CBS: gauge of Dutch society for 125 years

/ Author: Ronald van der Bie
Group photo in front of CBS on Oostduinlaan, The Hague
Statistics Netherlands (CBS) celebrates its 125th anniversary this month. The bureau has been the principal supplier of reliable, independent statistics in the Netherlands since 1899. The establishment of CBS was also the moment the government laid a professional and institutional basis for statistical research. Since the very beginning, the census has been a permanent fixture of CBS’ publication programme. Initially, census information was used to check and update population registers. In the course of time the census covered more topics, going on to include questions on social issues such as the housing situation. Census information has thus gained an increasingly important role in the preparation and evaluation of government policy.

Foundation of CBS

What is the effect of poor housing on the morality of the people who live there? How many university graduates are there in the Netherlands? Just two examples of topics covered in the 125 years of CBS census statistics; the former early in the twentieth century, the latter in 1930. CBS was established on 9 January 1899 as the operational office of the Central Commission of Statistics, or CCS. The CCS was charged with collecting, processing and publishing statistics at the request of ministries and other public authorities. It was to do this ‘to support the government, to inform the legislator, to promote science, to edify the people’. So pronounced Minister of Home Affairs J.P.R. Tak van Poortvliet on the occasion of the installation of the commission on 22 November 1892. This gave statistics a well-established role in policy debate. Since then, the research and statistics produced by the CCS, and later CBS, have constituted the starting point for preparation and evaluation of government policy.

Topical issues

The census is one of oldest official statistics. Its history goes further back than the institution of CBS: the first census was held in 1795. It provides detailed information for the statistical description of the population: age composition, family size, occupation, religion, marital state, nationality. Up to 1849, census information was used only to compile population registers, and subsequently to check and update these registers. The census was also the first major publication CBS presented following its foundation. Since CBS took over responsibility for it, the census has become more and more important for the evaluation of government policy. To fulfil this role, each new census contained additional questions, for example about housing and the housing situation, and about educational attainment. By adding new and wide-ranging questions, statisticians hoped to demonstrate the magnitude and gravity of topical issues for which policy was urgently required.

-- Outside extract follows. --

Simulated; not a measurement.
{"formula": "MnRhAs2", "space_group": "P-3m1", "property": "magnetic moments under pressure", "method": {"name": "r²SCAN, from cells of slightly less and more volume with the shape and atoms relaxed, at 0 K", "program": "dft", "known_error": "In our tests of r²SCAN on three strongly magnetic metals, the net moment's fall with pressure was within 12% of the measured one in two of them, but three times too small in YFe₂, and in 29 crystals whose d ln m/d ln V was 1 or more, another meta-GGA found no magnetic order in half, and typically differed by a factor of two in the rest."}, "notes": ["The remaining notes are on the crystal's structure and ground state.", "r²SCAN can give a metal moments that are too large, or that the real one lacks, and can choose the wrong order."], "caution": "The crystal's structure or ground state is in some doubt; see the notes after the results.", "structure": {"cell": {"a": 3.823, "c": 5.393}, "sites": [["Mn", "1a", 0, 0, 0], ["Rh", "1b", 0, 0, 0.5], ["As", "2d", "1/3", "2/3", 0.2717]], "relaxed_in": "r²SCAN", "starting_structure": "a calculated one from the Open Quantum Materials Database"}, "values": {"log_moment_slope_with_log_volume": 0.58, "hydrostatic_bulk_modulus_GPa": 110}, "ground_state": {"method": "r²SCAN", "program": "dft", "energy_above_hull_meV_per_atom": 57, "magnetic_order": "ferromagnetic", "kind_of_order_is_decided_in_this_method": false}, "notes_on_the_results": {"notes": ["With 2% less and more volume (steps of 0.02 in ln V), and the shape and atoms relaxed, in the same magnetic order, the pressure changes by +2.29 and −2.10 GPa, which is a bulk modulus of 110 GPa. Each 1% of volume changes a by 0.34% and c by 0.31%.", "The integral of the spin density's size, which is 1.17 μB per atom, changes by −1.16% when squeezed and by +1.16% when stretched, so d ln m/d ln V is 0.58. The net moment changes by −0.021 and +0.019 μB per formula unit.", "The remaining notes are on the crystal's structure and ground state.", "The crystal's relaxation moved far from the starting structure.", "The crystal's relaxation began in space group P2_1/m with 8 atoms in the primitive cell, and ended within 0.03 Å of the higher symmetry of space group P-3m1.", "The magnetic order is undecided, since the lowest states are too close to rank with confidence."]}, "run_times": {"this_property": ["r²SCAN relaxation in a fixed cell, 7 runs (8 atoms, 648 k-points, spin-polarised): from 15 s (2 steps) to 64 s (3 steps) on 16 vCPUs, summing to 4.9 min."]}}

CBS enumerator handing a questionnaire to a woman
© Nationaal Archief

CBS enumerator handing a questionnaire to a woman

Poor housing

One important theme was the poor housing conditions and the consequence of these for the moral standards that accompanied ‘cramped dwellings’: shared kitchens and bedrooms, and adolescent brothers and sisters sharing sleeping quarters (in 1909 CBS published a so-called ‘morality table’ on this aspect). Another example was the ‘exodus from the large cities’ and subsequent creation of commuter municipalities as a result of the housing shortage immediately after the Second World War. Information on the number of university graduates in the country had previously been identified as important, as the demand for higher educated supervisors, managers and executives was expected to grow quickly in the future. In 1930 CBS noted ‘an imbalance between the education of and demand for graduates’. Tables on numbers of graduates were available to inform the public debate on this topic. These tables comprised a breakdown by religious denomination, which revealed that relatively fewer Catholics had a degree in higher education.

Not just facts

CBS was soon of the opinion that it should do more than just publish facts from the statistics it produced. No ‘production of facts ad infinitum’, director general Philip Idenburg once wrote, CBS also had a duty to interpret developments in the figures: this was an inherent part of scientific research. In 1920, for example, CBS published a table showing how – as a result of improved mortality rates – life expectancy had increased since 1870, and by more for women than for men. But the figures also revealed that the increase had stagnated in the last ten years. CBS did not hesitate to explain what it thought the cause was: ‘For people over 15 years of age it may be related to the higher labour participation rates of women, where they are exposed to effects which men had already undergone before then.’

Electronic data exchange

For the 1971 census, tens of thousands of enumerators invariably took to the streets on the days preceding and the days following census day. They delivered the questionnaires to households, helped them complete the forms, and then collected them again. Since 1981 census data have been drawn from population registers, supplemented with data from sample surveys. Combining data from various registers to compile consistent tables comparable to those from previous door-to-door censuses was almost impossible until the advent of electronic data exchange technology. By far most of the data for the 2001, 2011 and 2021 censuses came from the Municipal Personal Records Database (BRP), supplemented with data from the System of Social Statistical Databases (SSB). Conducting a census has now become a desk job. Enumerators no longer need to bother the public, non-response is always zero, and the data are of a high quality.

Digitisation

Today, researchers can access Dutch census tables from their desks. On the occasion of its 100th anniversary, in 1999, CBS digitised all the paper censuses held in the period 1795–1971. This project was conducted in collaboration with the Royal Netherlands Academy of Sciences (KNAW) and the Netherlands Institute for Scientific Information Services (NIWI), funded by CBS and the Netherlands Organisation for Scientific Research (NWO). The 193 volumes containing over 42 thousand pages of tables and explanatory notes have all been processed. All tables and metadata can be accessed at Volkstellingen 1795-1971.